* **TRY IT**: Once you have read the records below, restate them word for word.

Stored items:
DFT results

When BC2F2LiO4 (Cmcm, orthorhombic) is calculated with DD-r2SCANH, the calculated energy gap is 8.90 eV.
When F6MoNaNi (P-31c, trigonal) is calculated with r2SCAN+U, the calculated minimum direct energy gap is 4.58 eV.
We ran DFT-r2SCAN on FeMoO12S3 (Pc, monoclinic) (remark: the magnetic order is undecided) and found that its maximum local magnetic moment is 3.89 Bohr magnetons, its magnetization is 0.11 T and its energy change from FM to the most stable non-FM ordering is -60 meV per magnetic atom.
We ran DFT-PBE on C2H4B6O7 (C2, monoclinic) and found that its E_f is -1.41 eV atom⁻¹.
When LiCrVF6 (R3) is calculated with DFT-r2SCAN, the maximum local magnetic moment is 2.53 Bohr magnetons, the magnetization is 0.68 T and the energy change from FM to the most stable non-FM ordering is 1 meV per magnetic atom.
When BaBiSbZn2 (Pnma, orthorhombic) is calculated with r2SCAN+D3, the mean atomic volume is 28.3 Å3/atom.
When BaFeO6Si2 (I4/mmm, tetragonal) is calculated with r2SCAN+rVV10, the bulk elastic modulus is 86 GPa.
We ran DFT-PBEsol on AlB2Ir4RhSc2 (P4/mbm, tetragonal) (compare: elements) and found that its PBEsol equilibrium volume is 13.01 Å3/atom and its E_form at the PBEsol level is -0.943 eV atom⁻¹.
We ran PBE0 on C3F6K2O4 (Cm, monoclinic) and found that its magnetic moment is 0.00 μ_B/atom.
We ran r2SCANh on CdMg5S6 (Cm, monoclinic) and found that its E_f is -1.54 eV atom⁻¹.
We ran GW (G₀W₀@r2SCAN) on calcium metatantalate (CaTa2O6) (Pmc21, orthorhombic) (start: r²SCAN) and found that its calculated energy gap is 4.90 eV. Measurements on CaTa2O6 (phase not stated) find a band gap of 4.0 eV.
When O8RbW2Y (P-3m1, trigonal) is calculated with DFT-HSE06, the magnetic moment is 0.00 μ_B/atom.
When Mn2Zn (I4/mmm, tetragonal) is calculated with DFT-r2SCAN, the maximum local magnetic moment is 3.72 Bohr magnetons, the magnetization is 0.00 T, the magnitude of the spin polarization at the Fermi level is 0.0 % and the energy change from FM to the most stable non-FM ordering is -100 meV per magnetic atom.
When kagome Fe3Sn2 is calculated with DFT-r2SCAN, the E_f is 0.07 eV atom⁻¹.
When As2Fe2Na (I4/mmm, tetragonal) is calculated with DFT-r2SCAN, the maximum local magnetic moment is 2.88 Bohr magnetons, the magnetization is 0.00 T, the magnitude of the spin polarization at the Fermi level is 0.0 % and the energy change from FM to the most stable non-FM ordering is -202 meV per magnetic atom.
We ran DFT-HSE06 on HgLiMoO4 (P-1, triclinic) and found that its calculated energy gap is 3.68 eV.
We ran r2SCAN+rVV10 on cubic cesium tin(IV) bromide and found that its E_f is -1.46 eV atom⁻¹.
When K2O2Pt (Immm, orthorhombic) is calculated with r2SCAN+rVV10, the crystallographic density Dx is 6.31 g/cm^3, the energy relative to competing phases is -50 meV/atom and the cohesive energy is 3.98 eV atom⁻¹.
We ran DFT-PBEsol on Co3Ni2Y (P6/mmm, hexagonal) and found that its magnetic moment is 0.79 μ_B/atom.
When Tl2PbMgTe4 (I-42m) is calculated with r2SCAN+rVV10, the magnetic moment is 0.00 μ_B/atom.
We ran DFT-r2SCAN on A15 wolfram and found that its mean atomic volume is 16.2 Å3/atom. Experiment gives it a volume of 16.42 Å³/atom (diffraction).
When B4NaO8Sm (P21212, orthorhombic) is calculated with DFT-r2SCAN, the E_f is -2.80 eV atom⁻¹.
When AsBa3Bi (R3c, rhombohedral) is calculated with DFT-r2SCAN, the E_f is -1.22 eV atom⁻¹.
When RbCuNi2S4 (Cmmm) is calculated with DFT-r2SCAN, the mean atomic volume is 23.4 Å3/atom.
We ran DFT-HSE06 on GeN3Th (P21/c, monoclinic) and found that its calculated energy gap is 1.62 eV.
When Hg3K2Se4 (Pnma, orthorhombic) (spin-restricted) is calculated with r2SCAN+rVV10, the crystallographic density Dx is 6.35 g/cm^3 and the cohesive energy is 2.35 eV atom⁻¹. In experiments on Hg3K2Se4 (orthorhombic, Pbcn), the density is 6.42 g/cm³ (153 K, X-ray density, X-ray diffraction).
We ran HSEsol on Cl6HgPdRb2 (I4/mmm, tetragonal) and found that its magnetic moment is 0.00 μ_B/atom.
We ran r2SCAN+rVV10 on AgFeRa2S4 (P21/m, monoclinic) and found that its crystallographic density Dx is 5.88 g/cm^3, its energy relative to competing phases is -24 meV/atom and its cohesive energy is 4.39 eV atom⁻¹.
When Cs2O13V5 (I4mm, tetragonal) is calculated with r2SCAN+U, the maximum local magnetic moment is 0.61 Bohr magnetons, the magnetization is 0.00 T and the energy change from FM to the most stable non-FM ordering is -5 meV per magnetic atom.
When lanthanum pyrosilicate (La2Si2O7) (C2/m, monoclinic) is calculated with DFT-PBE, the calculated energy gap is 4.60 eV.
We ran r2SCAN+rVV10 on Ti3Cd2 (I4/mmm) and found that its mean atomic volume is 18.2 Å3/atom.
When Mg2Na2O6Te (C2221, orthorhombic) is calculated with DFT-HSE06, the calculated minimum direct energy gap is 5.28 eV.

* **EXERCISE SOLUTION**:
DFT results

When BC2F2LiO4 (Cmcm, orthorhombic) is calculated with DD-r2SCANH, the calculated energy gap is 8.90 eV.
When F6MoNaNi (P-31c, trigonal) is calculated with r2SCAN+U, the calculated minimum direct energy gap is 4.58 eV.
We ran DFT-r2SCAN on FeMoO12S3 (Pc, monoclinic) (remark: the magnetic order is undecided) and found that its maximum local magnetic moment is 3.89 Bohr magnetons, its magnetization is 0.11 T and its energy change from FM to the most stable non-FM ordering is -60 meV per magnetic atom.
We ran DFT-PBE on C2H4B6O7 (C2, monoclinic) and found that its E_f is -1.41 eV atom⁻¹.
When LiCrVF6 (R3) is calculated with DFT-r2SCAN, the maximum local magnetic moment is 2.53 Bohr magnetons, the magnetization is 0.68 T and the energy change from FM to the most stable non-FM ordering is 1 meV per magnetic atom.
When BaBiSbZn2 (Pnma, orthorhombic) is calculated with r2SCAN+D3, the mean atomic volume is 28.3 Å3/atom.
When BaFeO6Si2 (I4/mmm, tetragonal) is calculated with r2SCAN+rVV10, the bulk elastic modulus is 86 GPa.
We ran DFT-PBEsol on AlB2Ir4RhSc2 (P4/mbm, tetragonal) (compare: elements) and found that its PBEsol equilibrium volume is 13.01 Å3/atom and its E_form at the PBEsol level is -0.943 eV atom⁻¹.
We ran PBE0 on C3F6K2O4 (Cm, monoclinic) and found that its magnetic moment is 0.00 μ_B/atom.
We ran r2SCANh on CdMg5S6 (Cm, monoclinic) and found that its E_f is -1.54 eV atom⁻¹.
We ran GW (G₀W₀@r2SCAN) on calcium metatantalate (CaTa2O6) (Pmc21, orthorhombic) (start: r²SCAN) and found that its calculated energy gap is 4.90 eV. Measurements on CaTa2O6 (phase not stated) find a band gap of 4.0 eV.
When O8RbW2Y (P-3m1, trigonal) is calculated with DFT-HSE06, the magnetic moment is 0.00 μ_B/atom.
When Mn2Zn (I4/mmm, tetragonal) is calculated with DFT-r2SCAN, the maximum local magnetic moment is 3.72 Bohr magnetons, the magnetization is 0.00 T, the magnitude of the spin polarization at the Fermi level is 0.0 % and the energy change from FM to the most stable non-FM ordering is -100 meV per magnetic atom.
When kagome Fe3Sn2 is calculated with DFT-r2SCAN, the E_f is 0.07 eV atom⁻¹.
When As2Fe2Na (I4/mmm, tetragonal) is calculated with DFT-r2SCAN, the maximum local magnetic moment is 2.88 Bohr magnetons, the magnetization is 0.00 T, the magnitude of the spin polarization at the Fermi level is 0.0 % and the energy change from FM to the most stable non-FM ordering is -202 meV per magnetic atom.
We ran DFT-HSE06 on HgLiMoO4 (P-1, triclinic) and found that its calculated energy gap is 3.68 eV.
We ran r2SCAN+rVV10 on cubic cesium tin(IV) bromide and found that its E_f is -1.46 eV atom⁻¹.
When K2O2Pt (Immm, orthorhombic) is calculated with r2SCAN+rVV10, the crystallographic density Dx is 6.31 g/cm^3, the energy relative to competing phases is -50 meV/atom and the cohesive energy is 3.98 eV atom⁻¹.
We ran DFT-PBEsol on Co3Ni2Y (P6/mmm, hexagonal) and found that its magnetic moment is 0.79 μ_B/atom.
When Tl2PbMgTe4 (I-42m) is calculated with r2SCAN+rVV10, the magnetic moment is 0.00 μ_B/atom.
We ran DFT-r2SCAN on A15 wolfram and found that its mean atomic volume is 16.2 Å3/atom. Experiment gives it a volume of 16.42 Å³/atom (diffraction).
When B4NaO8Sm (P21212, orthorhombic) is calculated with DFT-r2SCAN, the E_f is -2.80 eV atom⁻¹.
When AsBa3Bi (R3c, rhombohedral) is calculated with DFT-r2SCAN, the E_f is -1.22 eV atom⁻¹.
When RbCuNi2S4 (Cmmm) is calculated with DFT-r2SCAN, the mean atomic volume is 23.4 Å3/atom.
We ran DFT-HSE06 on GeN3Th (P21/c, monoclinic) and found that its calculated energy gap is 1.62 eV.
When Hg3K2Se4 (Pnma, orthorhombic) (spin-restricted) is calculated with r2SCAN+rVV10, the crystallographic density Dx is 6.35 g/cm^3 and the cohesive energy is 2.35 eV atom⁻¹. In experiments on Hg3K2Se4 (orthorhombic, Pbcn), the density is 6.42 g/cm³ (153 K, X-ray density, X-ray diffraction).
We ran HSEsol on Cl6HgPdRb2 (I4/mmm, tetragonal) and found that its magnetic moment is 0.00 μ_B/atom.
We ran r2SCAN+rVV10 on AgFeRa2S4 (P21/m, monoclinic) and found that its crystallographic density Dx is 5.88 g/cm^3, its energy relative to competing phases is -24 meV/atom and its cohesive energy is 4.39 eV atom⁻¹.
When Cs2O13V5 (I4mm, tetragonal) is calculated with r2SCAN+U, the maximum local magnetic moment is 0.61 Bohr magnetons, the magnetization is 0.00 T and the energy change from FM to the most stable non-FM ordering is -5 meV per magnetic atom.
When lanthanum pyrosilicate (La2Si2O7) (C2/m, monoclinic) is calculated with DFT-PBE, the calculated energy gap is 4.60 eV.
We ran r2SCAN+rVV10 on Ti3Cd2 (I4/mmm) and found that its mean atomic volume is 18.2 Å3/atom.
When Mg2Na2O6Te (C2221, orthorhombic) is calculated with DFT-HSE06, the calculated minimum direct energy gap is 5.28 eV.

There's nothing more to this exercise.